Logging Solution
Logging is one of the components in a “Developer centered” tooling set, facilitating the analysis of infrastructure and application behaviour. Please refer to the centralised monitoring and logging to understand what solutions are available and how they integrate.
Logging in SKA is handled with Elasticsearch, bundled with Kibana as a frontend. This frontend is more suitable to creating visualisations than actually searching logs.
Note
Examples refer and redirect to central logging URLs. If your datancentre is a production one (ie, low-aa, mid-aa, etc) please refer to the list of URLs and use that URL instead
Set up Kibana/Elasticsearch access
If you simply want to navigate in Kibana, you can go to Kibana and Continue as Guest. This enables you to see logs and dashboards, but every other operation is limited.
If you need to access logs locally or have other types of permissions, we advise you to create your own account. To do so, follow:
Create an STS ticket
- Log in with your:
Username: “Username” in your JIRA Profile
Password: Password provided by ST in response to your STS ticket
- Create API Key
On the left pane, navigate to Stack Management -> API keys
Create API Key in Kibana
Optionally you can add an expiration date
You can customize the permissions of this API Key
Test API Key
$ curl -k -H "Authorization: ApiKey <your API Key>" https://logging.stfc.skao.int:9200/_cat/health
Keep your password and API Key safe
Filter logs in Kibana
Kibana is not the best tool to work with logs, as its strength is more on visualisations based on data present in logs. Nonetheless, we search logs in Kibana in the same manner we search in Elasticsearch, using log metadata fields.
Discover logs
In Kibana we search logs in the Discover view, selectable on the left pane. There we can operate some top-level controls:
Data view - Change which data view to use (comprising of one or more index patterns)
Date selection - Select start and end time to look for logs
Filters - Filter logs based on fields, allowing for and/or operations with is/is one of/exists operators and their negative counterparts
Search Bar - Kibana query language (KQL) expressions to filter logs. This gets and’ed with the filters
Field List - List of fields existing in the selected logs. We can search field names (_*_) and select them (using ‘+’) to be displayed Document view
Document - List of documents matching the search criteria. You sort and further filter by a field’s value (using ‘+’) of interest or exclude similar results (using ‘-‘)

(Action item):
According to the page on the SKA logging solution, which frontend is bundled with Elasticsearch?

(Input data):

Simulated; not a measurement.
{"material": "amorphous SiO₂/largely crystalline HfO₂ with an oxide layer of 75% Mo and 25% Sc", "family": "dipole layers between amorphous silica and largely crystalline hafnia", "design": {"dopant": "Sc", "codopant": "Mo", "share": 75}, "added_cations_1e14_per_cm2": {"Mo": 5.44, "Sc": 1.81}, "method": "Learned potentials made this structure. NEP89 quenched the two films, and PET-MAD relaxed them, and then, with every mass set to 25 u, melted the middle of the stack at 5000 K, held it at 3200 K for 4.5 ps, cooled it to 1400 K in 9 ps and then to 100 K, and relaxed it. r²SCAN at 500 eV (PAW, Γ point, dipole correction) then relaxed it for up to 12 steps, towards 0.12 eV/Å. Atoms tagged 0 stayed where the potentials put them, and those tagged 2 moved as one body. The undoped stacks' and crystalline oxides' values were calculated beforehand in the DFT code, with the same PAW files. A threshold shift is the vacuum step of a blank, which is the same stack with a layer of HfO₂, less this stack's.", "check_against_measurements": "This method missed its check: for six elements, differences between mean shifts were 0.32 V off, where 0.25 was allowed and predicting no change gives 0.44. That supports a large change's direction, and not its size. The other quantities are unchecked. No measured shift was compared for Mo. Measured with Sc alone, in other stacks: −0.05 V for a whole film of its oxide, with fixed charge taken out (Adachi et al., ECS Transactions 11(4), 157, 2007).", "limits": "There is no silicon channel, gate metal or fixed charge, and the layer was put at the interface by hand. The potentials have no explicit long-range electrostatics. PET-MAD's energies favour large dipoles more than r²SCAN's do, so it probably exaggerates differences between layers. The slab's free faces can set its gap. The melt's height is fixed by an assumed volume for each oxide, which the added thickness mostly repeats.", "note": "This is one small glass. Its step scatters from glass to glass by 0.6 to 1.2 V, depending on the layer, so only the mean of many is a prediction. A state's shares are as the DFT code divides it among the atoms, and another division would give other shares.", "zero_of_the_shifts": "The blank only adds HfO₂ to HfO₂, which should shift nothing, yet its vacuum step lies 0.26 ± 0.05 V from that of the stack with no layer, for an unknown cause. So the zero of these shifts is unsure by about that much, and those from the blank were mostly more negative than the measured ones. This layer's mean shift is negative from the blank and positive from the stack with no layer, so the calculation doesn't show which way it moves a threshold.", "threshold_shift_of_all_cells_V": {"mean": -0.142, "standard_error": 0.07, "cells": 127, "mean_from_the_stack_with_no_layer": 0.121}, "r2SCAN": {"vacuum_step_hafnia_less_silica_eV": -0.324, "slab_gap_eV": 2.178, "highest_filled_state_shares": {"Si": 0.0, "O": 0.95, "Hf": 0.05, "Mo": 0.0, "Sc": 0.0}, "lowest_empty_state_shares": {"Si": 0.0, "O": 0.39, "Hf": 0.05, "Mo": 0.56, "Sc": 0.01}, "threshold_shift_V": -1.758, "largest_force_left_eV_per_angstrom": 1.04, "dopants": {"Mo": {"effective_coordination_number": 4.12, "oxygen_bond_angstrom": 1.788, "share_of_its_oxygens_on_Si": 0.26, "share_of_its_oxygens_on_Hf": 0.48}, "Sc": {"effective_coordination_number": 4.81, "oxygen_bond_angstrom": 2.096, "share_of_its_oxygens_on_Si": 0.18, "share_of_its_oxygens_on_Hf": 0.55}}, "Si_O_Si_bridges": 41, "oxygens_on_one_Si": 13, "O_O_bonds": 0}, "structure_from_the_learned_potentials": {"cell_angstrom": [10.5, 10.5, 30.0], "elements": "Si Si Si O O Si O Si O O O O O Si O Si O Si O O O Si O O Si O O O O O Si Si Si O Si Si O Si O O O O Si O Si O O O O O Si Si O O O Si Si O O O Si O O Si O O O O O O O O Hf O O O Hf O O O O O O O O O O O Hf Hf O O O O Hf O Hf Hf Hf Hf Hf O O O O Hf O Hf O Hf Hf O O O O Hf O O Hf O Hf Hf Hf O O Hf Hf O Hf Hf O O O O Hf O O O O O O O O O O O O O O O O O O Mo O O O O O Mo Mo Sc O Mo O O Sc O Mo O Mo O O", "tags": "10000010011110101010001000001111110011000001101000111111111011110110100012221221221222211111122111212121121212221121112221122111221221211122122111111111111111111111111111111", "positions_angstrom": [[4.674, 6.359, 11.741], [4.351, 6.326, 8.688], [2.448, 8.462, 7.84], [2.838, 4.144, 6.0], [7.627, 9.33, 5.142], [5.653, 1.527, 7.589], [4.867, 0.987, 8.889], [7.677, 0.293, 5.836], [6.146, 0.677, 6.27], [2.038, 8.923, 12.668], [8.393, 7.368, 12.126], [4.044, 6.231, 10.255], [5.714, 7.614, 11.774], [7.079, 5.138, 5.942], [7.424, 9.541, 11.009], [1.261, 4.443, 6.249], [1.646, 3.636, 10.438], [0.442, 7.311, 6.19], [5.505, 2.509, 13.291], [1.574, 8.473, 6.456], [0.241, 3.421, 5.448], [9.214, 2.897, 5.764], [9.236, 9.848, 15.921], [8.537, 1.519, 5.105], [8.112, 7.9, 5.772], [5.745, 7.101, 8.53], [7.882, 7.853, 7.393], [10.353, 6.924, 7.641], [2.27, 1.885, 8.428], [9.704, 0.038, 11.772], [10.49, 7.759, 9.1], [8.859, 10.133, 10.453], [8.997, 6.346, 11.027], [10.408, 6.749, 10.35], [7.291, 6.694, 8.382], [4.309, 4.074, 6.678], [7.951, 0.948, 13.651], [9.42, 1.055, 13.028], [3.362, 9.729, 8.188], [4.557, 2.524, 6.99], [8.149, 4.062, 5.38], [8.451, 0.153, 7.254], [8.473, 1.536, 8.122], [9.495, 8.997, 9.474], [3.287, 0.662, 8.969], [7.405, 5.312, 7.534], [1.459, 8.41, 9.107], [3.285, 7.091, 7.754], [7.002, 2.208, 8.192], [9.685, 7.836, 5.338], [7.108, 8.385, 12.147], [0.031, 0.252, 15.648], [7.936, 6.42, 9.8], [3.356, 6.582, 12.646], [9.684, 2.59, 12.607], [9.159, 4.053, 13.005], [6.002, 4.011, 13.386], [8.844, 1.04, 9.61], [2.502, 9.924, 19.214], [4.376, 4.826, 8.113], [2.344, 7.511, 13.473], [5.432, 5.021, 12.242], [1.106, 6.785, 14.105], [1.629, 3.326, 8.958], [0.984, 4.418, 7.869], [2.908, 0.336, 10.504], [5.95, 7.3, 15.981], [9.368, 2.627, 7.362], [2.288, 1.3, 13.03], [7.318, 6.586, 5.207], [1.026, 5.926, 5.612], [5.529, 4.662, 5.752], [3.845, 8.333, 19.68], [3.652, 6.451, 23.072], [6.14, 1.205, 24.831], [3.652, 9.95, 23.074], [6.728, 10.337, 18.063], [6.182, 6.451, 22.874], [0.935, 6.447, 22.895], [2.946, 3.136, 19.514], [6.139, 4.702, 24.829], [3.34, 1.197, 24.892], [7.737, 2.044, 20.763], [8.579, 8.199, 24.895], [0.894, 4.698, 24.852], [6.14, 8.208, 24.824], [8.909, 2.944, 23.08], [5.99, 2.143, 15.992], [9.125, 1.213, 19.503], [3.71, 1.223, 19.511], [2.318, 8.261, 21.11], [2.185, 5.06, 20.567], [4.588, 4.1, 17.598], [6.181, 9.958, 22.87], [2.191, 6.448, 24.475], [0.187, 1.687, 16.518], [6.031, 6.228, 20.749], [3.152, 5.092, 18.72], [10.027, 1.196, 23.375], [1.414, 8.782, 17.676], [7.432, 9.949, 24.459], [7.937, 10.037, 19.826], [0.936, 9.949, 22.894], [5.024, 10.074, 19.118], [5.031, 4.476, 21.228], [2.191, 2.947, 24.474], [6.276, 10.085, 16.069], [10.024, 4.696, 23.377], [10.177, 8.343, 21.194], [7.432, 6.449, 24.462], [2.191, 9.948, 24.475], [8.909, 9.947, 23.078], [9.846, 5.114, 16.851], [4.893, 1.521, 21.239], [6.184, 2.947, 22.872], [1.265, 3.153, 20.759], [10.273, 2.984, 19.354], [2.214, 1.248, 20.913], [7.432, 2.945, 24.461], [3.339, 8.198, 24.891], [4.77, 4.701, 23.356], [1.14, 9.982, 20.839], [0.991, 6.663, 20.737], [0.936, 2.942, 22.893], [3.655, 2.95, 23.076], [7.651, 8.693, 15.579], [8.858, 8.299, 19.453], [7.377, 4.335, 17.257], [4.77, 8.202, 23.353], [4.772, 1.2, 23.355], [7.003, 8.934, 13.664], [0.895, 8.2, 24.852], [8.578, 4.695, 24.893], [7.223, 4.434, 20.139], [10.025, 8.198, 23.377], [10.493, 9.727, 18.923], [2.21, 7.082, 18.898], [5.062, 7.999, 21.203], [0.896, 1.2, 24.852], [8.582, 1.195, 24.894], [0.633, 7.358, 16.564], [8.909, 6.448, 23.083], [3.338, 4.7, 24.89], [4.712, 6.452, 19.175], [7.616, 4.086, 13.481], [3.629, 8.606, 17.382], [2.47, 2.849, 15.14], [5.566, 4.66, 14.878], [3.422, 8.12, 14.62], [4.591, 10.368, 13.003], [0.053, 0.634, 14.102], [10.137, 6.62, 19.19], [10.244, 1.012, 21.221], [4.215, 7.49, 16.106], [1.376, 9.988, 16.137], [10.232, 4.808, 21.182], [3.011, 1.524, 17.495], [3.443, 6.034, 16.563], [1.748, 4.195, 17.434], [5.935, 3.815, 16.488], [10.231, 6.095, 15.503], [9.136, 4.852, 19.417], [7.751, 6.875, 20.152], [2.994, 10.486, 12.315], [7.729, 8.56, 17.723], [7.95, 1.356, 17.951], [6.131, 0.865, 14.227], [10.051, 4.701, 14.202], [1.841, 2.575, 16.667], [8.736, 6.958, 15.179], [6.182, 2.892, 20.707], [9.207, 4.9, 11.632], [5.61, 2.346, 19.112]]}, "structure_after_r2SCAN": {"cell_angstrom": [10.5, 10.5, 30.0], "elements": "Si Si Si O O Si O Si O O O O O Si O Si O Si O O O Si O O Si O O O O O Si Si Si O Si Si O Si O O O O Si O Si O O O O O Si Si O O O Si Si O O O Si O O Si O O O O O O O O Hf O O O Hf O O O O O O O O O O O Hf Hf O O O O Hf O Hf Hf Hf Hf Hf O O O O Hf O Hf O Hf Hf O O O O Hf O O Hf O Hf Hf Hf O O Hf Hf O Hf Hf O O O O Hf O O O O O O O O O O O O O O O O O O Mo O O O O O Mo Mo Sc O Mo O O Sc O Mo O Mo O O", "tags": "10000010011110101010001000001111110011000001101000111111111011110110100012221221221222211111122111212121121212221121112221122111221221211122122111111111111111111111111111111", "positions_angstrom": [[4.641, 6.444, 11.771], [4.351, 6.326, 8.688], [2.448, 8.462, 7.84], [2.838, 4.144, 6.0], [7.627, 9.33, 5.142], [5.653, 1.527, 7.589], [4.883, 0.974, 8.886], [7.677, 0.293, 5.836], [6.146, 0.677, 6.27], [2.0, 9.212, 12.827], [8.425, 7.267, 12.137], [4.103, 6.156, 10.268], [5.757, 7.618, 11.725], [7.079, 5.138, 5.942], [7.483, 9.502, 11.06], [1.261, 4.443, 6.249], [1.28, 3.475, 10.44], [0.442, 7.311, 6.19], [5.439, 2.678, 13.563], [1.574, 8.473, 6.456], [0.241, 3.421, 5.448], [9.214, 2.897, 5.764], [9.114, 9.806, 15.95], [8.537, 1.519, 5.105], [8.112, 7.9, 5.772], [5.745, 7.101, 8.53], [7.882, 7.853, 7.393], [10.353, 6.924, 7.641], [2.281, 1.877, 8.454], [9.69, 0.104, 11.835], [10.504, 7.728, 9.128], [8.89, 10.14, 10.505], [8.983, 6.28, 10.981], [10.42, 6.677, 10.349], [7.291, 6.694, 8.382], [4.309, 4.074, 6.678], [7.884, 0.967, 13.712], [9.368, 1.093, 13.111], [3.362, 9.729, 8.188], [4.557, 2.524, 6.99], [8.149, 4.062, 5.38], [8.451, 0.153, 7.254], [8.473, 1.536, 8.122], [9.566, 9.001, 9.544], [3.304, 0.655, 8.99], [7.405, 5.312, 7.534], [1.481, 8.365, 9.118], [3.285, 7.091, 7.754], [7.002, 2.208, 8.192], [9.685, 7.836, 5.338], [7.162, 8.323, 12.172], [-0.078, 0.211, 15.747], [7.943, 6.553, 9.784], [3.279, 6.902, 12.497], [9.636, 2.632, 12.701], [9.079, 4.124, 12.813], [5.994, 4.165, 13.593], [8.841, 1.017, 9.607], [2.258, 9.843, 19.328], [4.376, 4.826, 8.113], [2.387, 7.763, 13.504], [5.273, 5.17, 12.537], [1.164, 7.014, 14.147], [1.499, 3.26, 8.961], [0.984, 4.418, 7.869], [3.002, 0.343, 10.545], [5.846, 7.305, 16.201], [9.368, 2.627, 7.362], [2.24, 1.598, 12.967], [7.318, 6.586, 5.207], [1.026, 5.926, 5.612], [5.529, 4.662, 5.752], [3.592, 8.247, 19.794], [3.316, 6.358, 23.198], [5.803, 1.112, 24.957], [3.316, 9.857, 23.2], [6.514, 10.219, 18.159], [5.845, 6.358, 23.0], [0.598, 6.354, 23.021], [2.683, 3.019, 19.696], [5.802, 4.609, 24.954], [3.004, 1.104, 25.018], [7.41, 1.94, 20.874], [8.243, 8.106, 25.02], [0.558, 4.604, 24.977], [5.803, 8.114, 24.95], [8.572, 2.851, 23.206], [6.079, 2.318, 16.185], [8.809, 1.172, 19.666], [3.426, 1.124, 19.62], [2.015, 8.16, 21.21], [1.891, 4.934, 20.767], [4.534, 4.173, 17.728], [5.845, 9.865, 22.996], [1.855, 6.355, 24.601], [0.023, 1.605, 16.673], [5.758, 6.155, 20.909], [2.986, 4.964, 19.009], [9.69, 1.103, 23.501], [1.193, 8.624, 17.756], [7.096, 9.856, 24.585], [7.694, 9.918, 19.914], [0.6, 9.856, 23.02], [4.783, 9.989, 19.193], [4.65, 4.414, 21.295], [1.854, 2.854, 24.6], [6.188, 10.102, 16.102], [9.687, 4.603, 23.503], [9.868, 8.217, 21.316], [7.096, 6.356, 24.588], [1.854, 9.855, 24.601], [8.572, 9.854, 23.204], [10.096, 4.749, 16.18], [4.573, 1.414, 21.373], [5.847, 2.854, 22.998], [0.953, 3.026, 20.892], [9.972, 2.903, 19.487], [1.912, 1.133, 21.024], [7.095, 2.852, 24.587], [3.003, 8.105, 25.017], [4.434, 4.608, 23.481], [0.855, 9.863, 20.949], [0.697, 6.547, 20.852], [0.6, 2.849, 23.018], [3.318, 2.856, 23.202], [7.543, 8.627, 15.639], [8.621, 8.185, 19.53], [7.395, 4.401, 17.759], [4.433, 8.109, 23.479], [4.435, 1.107, 23.481], [7.028, 8.815, 13.696], [0.559, 8.107, 24.978], [8.242, 4.602, 25.018], [6.957, 4.363, 20.601], [9.688, 8.105, 23.503], [10.288, 9.505, 19.021], [1.984, 6.921, 19.037], [4.76, 7.931, 21.34], [0.559, 1.107, 24.978], [8.245, 1.102, 25.019], [0.421, 7.234, 16.614], [8.573, 6.355, 23.208], [3.002, 4.607, 25.016], [4.502, 6.403, 19.306], [7.596, 4.189, 13.458], [3.396, 8.462, 17.496], [2.195, 2.946, 15.268], [5.785, 4.798, 15.144], [3.51, 8.232, 14.636], [4.535, 10.604, 13.148], [-0.013, 0.674, 14.213], [9.87, 6.481, 19.281], [9.951, 0.917, 21.335], [4.101, 7.469, 16.169], [1.217, 9.875, 16.245], [9.916, 4.729, 21.326], [2.784, 1.554, 17.572], [3.349, 5.964, 16.356], [1.634, 4.214, 17.68], [6.007, 3.949, 16.775], [10.233, 6.133, 15.248], [8.725, 4.821, 19.644], [7.459, 6.729, 20.152], [2.974, 10.731, 12.395], [7.592, 8.51, 17.769], [7.656, 1.28, 18.091], [6.102, 1.018, 14.437], [10.034, 5.139, 13.62], [1.6, 2.634, 16.801], [8.624, 6.881, 15.259], [5.849, 2.802, 20.897], [8.933, 4.726, 11.315], [5.302, 2.331, 19.279]]}, "run_times": ["melt and quench of 2 cells with the learned potential PET-MAD, 64 runs (173 atoms): 3,276 to 6,754 s each on 4 vCPUs (AMD EPYC).", "r²SCAN relaxation, 128 runs (173 atoms): 110 to 1,056 s each on 16 vCPUs (AMD EPYC, Intel Xeon).", "HSE06 single point, 4 runs (173 atoms): 512 to 878 s each on 16 vCPUs (AMD EPYC, Intel Xeon)."]}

(Worked solution):
Kibana